Powell, on his part, was at his destructive best: his 68 came off 36 deliveries.
But that’s exactly where the Windies hurt rests and precisely also where, Pooran’s accountability as captain rests.
He ought to remember that a series’ result is his answerability.
Which is why while he can and must appreciate his batting in India, as a player, his horrible captaincy in the T20 World Cup can’t evade critical appreciation or response as they say.
The saddest part being that purely as a batsman his 2022 average of 29, supported by 583 runs from 23 matches cannot he doubted and must not be critiqued.
But has he, as captain, performed in crunch situations for the West Indies?
It’s the very batsman who, we ought to remember, fired a blistering 74 off just 39 and remained unbeaten in doing so at the Providence stadium in Guyana.
That was against Bangladesh.
Pooran in an ODI vs Bangladesh in 2022
But when the need arrives to fire against the big teams, he’s found wanting.
And that’s not only true in crunch T20 games, not to mention the World Cup contests where the West Indies who fired a half century was Brandon King, while the Windies captain’s scores were objectionable - 5, 7 and 13.
If his inconsistencies aren’t yet evident then the following may, just may, roll the dice:
In each of the three ODI’s versus The Netherlands, Pooran failed horribly with the bat and that too, against spin. Falling, as a matter of fact, to read the line of the ball and that too versus the same spinner.
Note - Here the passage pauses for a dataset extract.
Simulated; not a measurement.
{"formula": "KHgPdCl6", "space_group": "C2", "property": "band gap", "method": {"name": "HSE06, without phonons or spin–orbit coupling", "program": "dft", "known_error": "In our one test on a magnet of a 4d or 5d metal HSE06's gap was about 2 eV wider than the measured one, and in 44 magnetic insulators of 3d metals it missed by 0.7 eV on average."}, "notes": ["Whether the gap is direct is judged in the zone of the magnetic cell, which is twice as large as the crystal's primitive cell and folds its bands.", "Spin–orbit coupling, which is left out, may change this gap.", "The remaining notes are on the crystal's structure and ground state.", "r²SCAN+rVV10 can choose the wrong magnetic order, or give one to a crystal that really has none."], "caution": "The crystal's structure or ground state is in some doubt; see the notes after the results.", "values": {"band_gap_eV": 2.07, "gap_type": "indirect", "least_direct_gap_eV": 2.12, "band_gap_with_spin_orbit_eV": null, "sizes_of_the_largest_moments_within_atomic_spheres_μB": {"Pd": 0.56, "Cl": 0.14}}, "structure": {"cell": {"a": 6.925, "b": 10.937, "c": 6.618, "beta": 93.74}, "sites": [["K", "2a", 0, 0, 0], ["Hg", "2b", 0, 0.6843, 0.5], ["Pd", "2b", 0, 0.3313, 0.5], ["Cl", "4c", 0.138, 0.4848, 0.7067], ["Cl", "4c", 0.163, 0.1847, 0.7042], ["Cl", "4c", 0.2151, 0.8197, 0.7349]], "relaxed_in": "r²SCAN+rVV10", "starting_structure": "a calculated one from the Alexandria database"}, "ground_state": {"method": "r²SCAN+rVV10", "program": "dft", "energy_above_hull_meV_per_atom": 73, "band_gap_eV": 0.98, "band_gap_with_spin_orbit_eV": 0.97, "magnetic_order": "antiferromagnetic", "kind_of_order_is_decided_in_this_method": false}, "notes_on_the_results": {"notes": ["HSE06 with spin–orbit coupling isn't set up here for magnets. The change that the coupling makes in r²SCAN+rVV10 would leave a gap of 2.06 eV, but what it does to this partly filled shell there needn't hold in HSE06.", "The remaining notes are on the crystal's structure and ground state.", "The magnetic order is undecided, since the lowest states are too close to rank with confidence."]}, "run_times": {"this_property": ["HSE06 single point with band energies (18 atoms, 18 k-points, bands at 8 k-points, spin-polarised): 97 s on 32 vCPUs (Intel Xeon)."]}}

A series win did come albeit in a usual west Indian huffing and puffing way thanks to centuries by Shai Hope and company and decent outings by the spirited Keacy Carty.
But even in the series against Pakistan, Pooran, the captain and the batsman, was found wanting. Once again, his overly attacking instincts came in between periods of play where he was better off staying calm instead of going for one big shot too many.
We ought to remember the West Indies lost each and every game under his leadership on that dismal tour where not in any game did it look that the West Indies lacked the talent or ability to overcome one of the best sub continental sides that there is.
So where do the West Indies go from here?
It’s simple. They must go from strength to strength but they truly have taken the first right step in that direction of rebuilding, if they’re any serious about it, which was anyways to see themselves in the mirror.
Now they they have, who’s the right man for the tough job? Powell, anyone?